What the task asks => According to the forum thread on freely available English corpora, through what is the COBUILD corpus available?

Study text =>
----

Linguistics Asked by Tt22 on December 6, 2021
Any help on finding the biggest freely available English corpus that can be used on research?
So far I have found OANC with 15 M words.
CommonCrawl
crawls the web and freely provides its archives and datasets to the public. Common Crawl's web archive consists of petabytes of data collected since 2011. It completes crawls generally every month.
It's a few billion pages (petabytes of data).
You can find versions of it that are already cleaned, de-duplicated and split by language.
Answered by Adam Bittlingmayer on December 6, 2021
What about 1 Billion Word Language Model Benchmark? It is freely available for download.
Also you might find this Reddit thread useful for other corpus' links.
Answered by hafiz031 on December 6, 2021
The COBUILD corpus (18M tokens) is available through WebCelex, if the arcane user interface isn't a deal-breaker. It's valuable more for its extensive manual annotations than its size, with quite a lot of morphological and phonological information available.
(It's smaller than most of the others listed here, but seems worth mentioning, since it's larger than the OANC mentioned in the question and is well-annotated.)
Answered by Draconis on December 6, 2021
I found the Exquisite Corpus and it's freely avalaible. A detail of the sources can be seen here. I really don't know the exact size, but it's on the billions' scale.
Answered by ofou on December 6, 2021
Sketch Engine, a corpus manager and text analysis software, provides a few corpora with open access for research on https://app.sketchengine.eu/#open The largest English corpus (freely available) is ACL Anthology Reference Corpus with 62 million words.
On the other hand, you can try 30-day free trial of Sketch Engine and search one of the biggest English corpus which currently exists with over 35 billion words, see more at https://www.sketchengine.eu/timestamped-english-corpus/
Answered by Rodrigo on December 6, 2021
Westbury labs provides a ~1 billion word Wikipedia dump of all articles with greater than 1000 words from 2010: http://www.psych.ualberta.ca/~westburylab/downloads/westburylab.wikicorp.download.html
BYU has a larger dump (1.9 bn) from 2014, but it's not available for download.
Answered by Jeremy Salwen on December 6, 2021
Can't beat the Global Web-Based English Corpus proposed by robert---but here are is another big one:
A Wikipedia dump is also huge ...
Answered by jk - Reinstate Monica on December 6, 2021
Get help from others!

----

Data supplied =>
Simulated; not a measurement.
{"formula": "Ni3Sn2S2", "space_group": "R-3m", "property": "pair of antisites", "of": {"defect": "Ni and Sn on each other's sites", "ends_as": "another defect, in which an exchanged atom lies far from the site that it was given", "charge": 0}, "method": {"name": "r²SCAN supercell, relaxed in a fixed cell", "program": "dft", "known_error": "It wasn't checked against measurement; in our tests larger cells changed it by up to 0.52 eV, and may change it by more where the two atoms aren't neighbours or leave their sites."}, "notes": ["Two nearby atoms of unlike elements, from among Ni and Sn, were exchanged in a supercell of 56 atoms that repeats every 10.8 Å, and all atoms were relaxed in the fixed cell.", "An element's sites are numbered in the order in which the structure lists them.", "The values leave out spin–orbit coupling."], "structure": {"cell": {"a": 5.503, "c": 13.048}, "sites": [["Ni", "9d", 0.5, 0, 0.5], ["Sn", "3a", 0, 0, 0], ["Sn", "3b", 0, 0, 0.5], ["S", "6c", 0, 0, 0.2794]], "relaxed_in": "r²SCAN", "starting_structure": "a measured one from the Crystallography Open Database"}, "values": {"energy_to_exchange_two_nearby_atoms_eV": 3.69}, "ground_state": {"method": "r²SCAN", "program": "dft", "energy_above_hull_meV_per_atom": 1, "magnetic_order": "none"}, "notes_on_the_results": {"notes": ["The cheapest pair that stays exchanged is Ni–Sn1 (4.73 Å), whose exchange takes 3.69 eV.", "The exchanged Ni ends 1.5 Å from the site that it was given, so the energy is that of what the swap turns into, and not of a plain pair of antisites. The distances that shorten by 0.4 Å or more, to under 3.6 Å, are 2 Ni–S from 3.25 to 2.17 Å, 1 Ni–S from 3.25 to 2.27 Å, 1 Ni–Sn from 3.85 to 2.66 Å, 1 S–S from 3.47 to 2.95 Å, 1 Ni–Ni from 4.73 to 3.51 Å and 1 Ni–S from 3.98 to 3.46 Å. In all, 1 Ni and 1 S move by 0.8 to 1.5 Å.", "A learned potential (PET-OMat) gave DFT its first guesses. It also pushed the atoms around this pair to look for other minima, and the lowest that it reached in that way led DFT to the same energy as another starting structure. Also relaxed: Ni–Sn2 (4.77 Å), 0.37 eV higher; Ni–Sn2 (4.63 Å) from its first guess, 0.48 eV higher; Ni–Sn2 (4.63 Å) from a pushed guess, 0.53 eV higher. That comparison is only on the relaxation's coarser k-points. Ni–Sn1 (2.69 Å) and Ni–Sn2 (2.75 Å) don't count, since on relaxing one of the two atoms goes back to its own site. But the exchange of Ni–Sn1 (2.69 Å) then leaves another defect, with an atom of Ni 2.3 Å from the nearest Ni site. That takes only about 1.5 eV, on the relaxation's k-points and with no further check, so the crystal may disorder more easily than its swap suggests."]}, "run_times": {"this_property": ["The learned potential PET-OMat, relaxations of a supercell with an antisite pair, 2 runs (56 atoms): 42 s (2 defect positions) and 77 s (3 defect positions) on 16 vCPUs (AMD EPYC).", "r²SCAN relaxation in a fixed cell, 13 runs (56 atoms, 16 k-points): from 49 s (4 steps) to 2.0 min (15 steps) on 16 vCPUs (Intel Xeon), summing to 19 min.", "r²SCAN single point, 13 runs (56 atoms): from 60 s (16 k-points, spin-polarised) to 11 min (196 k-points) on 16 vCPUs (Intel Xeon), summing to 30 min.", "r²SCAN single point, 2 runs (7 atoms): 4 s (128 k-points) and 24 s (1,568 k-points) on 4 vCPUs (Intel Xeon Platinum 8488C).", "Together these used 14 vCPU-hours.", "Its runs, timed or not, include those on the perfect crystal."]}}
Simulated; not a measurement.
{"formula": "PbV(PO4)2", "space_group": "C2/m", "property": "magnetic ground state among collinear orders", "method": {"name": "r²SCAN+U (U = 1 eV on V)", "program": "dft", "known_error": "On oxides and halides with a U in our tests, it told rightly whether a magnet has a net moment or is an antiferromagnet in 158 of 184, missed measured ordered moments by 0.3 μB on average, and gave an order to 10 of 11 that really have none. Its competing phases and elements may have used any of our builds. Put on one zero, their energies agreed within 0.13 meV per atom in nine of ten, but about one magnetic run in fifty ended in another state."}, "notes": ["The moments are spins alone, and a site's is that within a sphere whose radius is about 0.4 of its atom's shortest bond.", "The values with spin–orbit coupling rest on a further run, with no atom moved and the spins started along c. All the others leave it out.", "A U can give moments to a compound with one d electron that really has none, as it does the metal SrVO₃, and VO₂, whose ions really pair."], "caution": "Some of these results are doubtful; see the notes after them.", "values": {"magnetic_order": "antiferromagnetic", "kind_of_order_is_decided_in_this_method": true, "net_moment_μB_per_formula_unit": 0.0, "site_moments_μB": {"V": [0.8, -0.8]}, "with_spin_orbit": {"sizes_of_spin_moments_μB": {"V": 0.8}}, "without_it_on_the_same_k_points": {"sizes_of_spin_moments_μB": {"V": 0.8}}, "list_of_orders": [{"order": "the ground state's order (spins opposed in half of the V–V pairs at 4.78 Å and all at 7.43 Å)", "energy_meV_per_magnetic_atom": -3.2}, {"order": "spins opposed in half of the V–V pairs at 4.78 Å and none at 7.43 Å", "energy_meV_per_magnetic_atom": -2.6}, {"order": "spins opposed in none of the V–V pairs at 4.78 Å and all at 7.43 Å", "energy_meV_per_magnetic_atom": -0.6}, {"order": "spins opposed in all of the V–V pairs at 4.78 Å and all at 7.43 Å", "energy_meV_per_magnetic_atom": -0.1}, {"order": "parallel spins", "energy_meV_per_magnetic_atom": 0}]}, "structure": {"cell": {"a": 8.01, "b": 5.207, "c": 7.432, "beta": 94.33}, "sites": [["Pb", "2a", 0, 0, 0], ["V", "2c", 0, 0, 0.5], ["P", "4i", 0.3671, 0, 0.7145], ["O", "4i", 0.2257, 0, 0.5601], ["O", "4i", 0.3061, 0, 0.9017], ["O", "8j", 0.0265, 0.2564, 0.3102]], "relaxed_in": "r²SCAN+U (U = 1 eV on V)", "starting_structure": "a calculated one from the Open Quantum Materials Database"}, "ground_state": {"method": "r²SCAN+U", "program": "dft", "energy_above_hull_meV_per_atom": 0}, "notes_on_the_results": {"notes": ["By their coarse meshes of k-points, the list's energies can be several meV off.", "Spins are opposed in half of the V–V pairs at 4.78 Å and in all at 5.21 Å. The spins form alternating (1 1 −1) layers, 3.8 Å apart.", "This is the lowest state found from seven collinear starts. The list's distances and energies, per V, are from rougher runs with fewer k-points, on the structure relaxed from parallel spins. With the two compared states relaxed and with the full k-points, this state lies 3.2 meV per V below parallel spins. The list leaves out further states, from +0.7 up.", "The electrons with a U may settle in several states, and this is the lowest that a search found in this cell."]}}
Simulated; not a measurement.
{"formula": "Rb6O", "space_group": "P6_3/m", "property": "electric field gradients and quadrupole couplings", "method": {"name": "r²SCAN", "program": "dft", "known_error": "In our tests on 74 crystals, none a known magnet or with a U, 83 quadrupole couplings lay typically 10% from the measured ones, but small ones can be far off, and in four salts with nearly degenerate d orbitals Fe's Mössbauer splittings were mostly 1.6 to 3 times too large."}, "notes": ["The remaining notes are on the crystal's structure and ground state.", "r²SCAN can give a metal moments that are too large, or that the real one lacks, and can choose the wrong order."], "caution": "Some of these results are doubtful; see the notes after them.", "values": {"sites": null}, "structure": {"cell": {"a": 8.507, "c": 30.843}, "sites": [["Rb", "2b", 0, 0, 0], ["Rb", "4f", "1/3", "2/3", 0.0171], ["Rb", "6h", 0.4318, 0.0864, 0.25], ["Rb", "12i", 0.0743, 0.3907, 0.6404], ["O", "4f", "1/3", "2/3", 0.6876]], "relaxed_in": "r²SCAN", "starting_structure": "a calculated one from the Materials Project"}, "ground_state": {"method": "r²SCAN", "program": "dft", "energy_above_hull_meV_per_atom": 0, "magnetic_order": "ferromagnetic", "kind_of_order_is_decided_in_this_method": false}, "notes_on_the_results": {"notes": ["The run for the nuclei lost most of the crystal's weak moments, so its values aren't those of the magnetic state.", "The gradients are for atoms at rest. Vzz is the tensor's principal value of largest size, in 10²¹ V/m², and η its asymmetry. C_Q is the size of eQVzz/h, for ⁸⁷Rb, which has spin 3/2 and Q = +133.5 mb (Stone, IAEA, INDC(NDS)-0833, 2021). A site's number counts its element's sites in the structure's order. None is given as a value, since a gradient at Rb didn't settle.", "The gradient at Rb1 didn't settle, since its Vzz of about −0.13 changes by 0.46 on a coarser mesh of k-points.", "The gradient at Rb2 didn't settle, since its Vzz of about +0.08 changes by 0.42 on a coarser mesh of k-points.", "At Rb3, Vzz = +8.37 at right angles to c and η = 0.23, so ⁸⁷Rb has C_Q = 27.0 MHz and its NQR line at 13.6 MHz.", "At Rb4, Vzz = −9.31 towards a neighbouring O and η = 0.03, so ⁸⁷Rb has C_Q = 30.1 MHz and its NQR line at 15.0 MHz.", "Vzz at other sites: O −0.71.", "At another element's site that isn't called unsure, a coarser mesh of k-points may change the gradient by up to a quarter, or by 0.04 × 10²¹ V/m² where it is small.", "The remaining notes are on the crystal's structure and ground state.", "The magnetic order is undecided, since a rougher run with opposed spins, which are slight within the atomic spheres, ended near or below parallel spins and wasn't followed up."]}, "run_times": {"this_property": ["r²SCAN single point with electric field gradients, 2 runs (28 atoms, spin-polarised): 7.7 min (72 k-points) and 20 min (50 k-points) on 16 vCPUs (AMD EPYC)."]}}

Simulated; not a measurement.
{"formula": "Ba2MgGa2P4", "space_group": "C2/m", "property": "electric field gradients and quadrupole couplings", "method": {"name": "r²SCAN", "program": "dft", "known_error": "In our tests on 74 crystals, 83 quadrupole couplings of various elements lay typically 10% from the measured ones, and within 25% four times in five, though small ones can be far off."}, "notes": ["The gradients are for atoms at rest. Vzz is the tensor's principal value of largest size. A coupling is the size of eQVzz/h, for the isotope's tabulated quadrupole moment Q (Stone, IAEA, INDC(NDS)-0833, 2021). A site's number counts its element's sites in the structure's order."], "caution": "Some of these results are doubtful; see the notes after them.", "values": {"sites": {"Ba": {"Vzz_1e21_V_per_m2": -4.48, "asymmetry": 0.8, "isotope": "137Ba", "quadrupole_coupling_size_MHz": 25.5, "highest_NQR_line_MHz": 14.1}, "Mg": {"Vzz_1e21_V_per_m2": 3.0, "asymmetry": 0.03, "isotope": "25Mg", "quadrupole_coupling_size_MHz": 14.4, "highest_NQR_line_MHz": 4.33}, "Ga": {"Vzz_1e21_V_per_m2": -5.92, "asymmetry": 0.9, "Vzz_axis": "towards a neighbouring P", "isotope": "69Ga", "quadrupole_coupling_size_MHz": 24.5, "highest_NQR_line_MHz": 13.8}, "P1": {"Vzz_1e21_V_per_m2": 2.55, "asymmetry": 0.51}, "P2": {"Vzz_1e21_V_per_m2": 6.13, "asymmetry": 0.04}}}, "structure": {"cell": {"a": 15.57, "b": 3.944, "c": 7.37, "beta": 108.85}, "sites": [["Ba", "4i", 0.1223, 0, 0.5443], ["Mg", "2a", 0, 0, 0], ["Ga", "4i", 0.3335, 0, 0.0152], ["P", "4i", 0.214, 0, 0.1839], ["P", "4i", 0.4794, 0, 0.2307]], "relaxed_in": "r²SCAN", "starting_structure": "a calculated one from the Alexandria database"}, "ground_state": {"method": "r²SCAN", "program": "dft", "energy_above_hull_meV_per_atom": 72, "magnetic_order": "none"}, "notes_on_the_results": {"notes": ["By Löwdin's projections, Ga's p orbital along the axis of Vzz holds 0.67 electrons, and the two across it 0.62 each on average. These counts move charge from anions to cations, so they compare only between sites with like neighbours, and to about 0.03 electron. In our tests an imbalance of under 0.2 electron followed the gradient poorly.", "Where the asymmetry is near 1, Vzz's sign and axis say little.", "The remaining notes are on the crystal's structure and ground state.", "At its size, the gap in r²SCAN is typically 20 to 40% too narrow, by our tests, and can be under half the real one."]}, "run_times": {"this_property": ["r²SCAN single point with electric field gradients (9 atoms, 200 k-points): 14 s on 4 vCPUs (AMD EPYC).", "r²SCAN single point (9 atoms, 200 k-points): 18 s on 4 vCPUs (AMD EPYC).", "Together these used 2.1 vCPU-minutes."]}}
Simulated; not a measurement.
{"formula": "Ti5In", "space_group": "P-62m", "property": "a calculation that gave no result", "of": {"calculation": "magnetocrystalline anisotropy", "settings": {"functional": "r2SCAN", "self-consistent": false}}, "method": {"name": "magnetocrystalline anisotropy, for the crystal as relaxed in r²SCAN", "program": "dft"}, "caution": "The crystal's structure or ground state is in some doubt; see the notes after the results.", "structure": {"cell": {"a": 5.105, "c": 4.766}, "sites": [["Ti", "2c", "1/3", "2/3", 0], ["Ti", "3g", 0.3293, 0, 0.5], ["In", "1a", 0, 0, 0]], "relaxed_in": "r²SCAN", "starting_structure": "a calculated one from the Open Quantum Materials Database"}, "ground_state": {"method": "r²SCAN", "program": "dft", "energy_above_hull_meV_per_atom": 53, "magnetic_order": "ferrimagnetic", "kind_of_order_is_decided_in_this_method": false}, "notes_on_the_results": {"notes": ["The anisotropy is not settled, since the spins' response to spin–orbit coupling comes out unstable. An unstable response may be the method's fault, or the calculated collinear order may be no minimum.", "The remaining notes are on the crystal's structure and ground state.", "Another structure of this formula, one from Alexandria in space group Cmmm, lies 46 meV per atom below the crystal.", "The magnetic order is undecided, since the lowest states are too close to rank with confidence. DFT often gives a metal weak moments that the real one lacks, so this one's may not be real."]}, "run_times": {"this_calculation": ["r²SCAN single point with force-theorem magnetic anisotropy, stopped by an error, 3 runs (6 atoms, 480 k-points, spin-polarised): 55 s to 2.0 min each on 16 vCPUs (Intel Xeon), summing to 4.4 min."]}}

----

Expected answer => WebCelex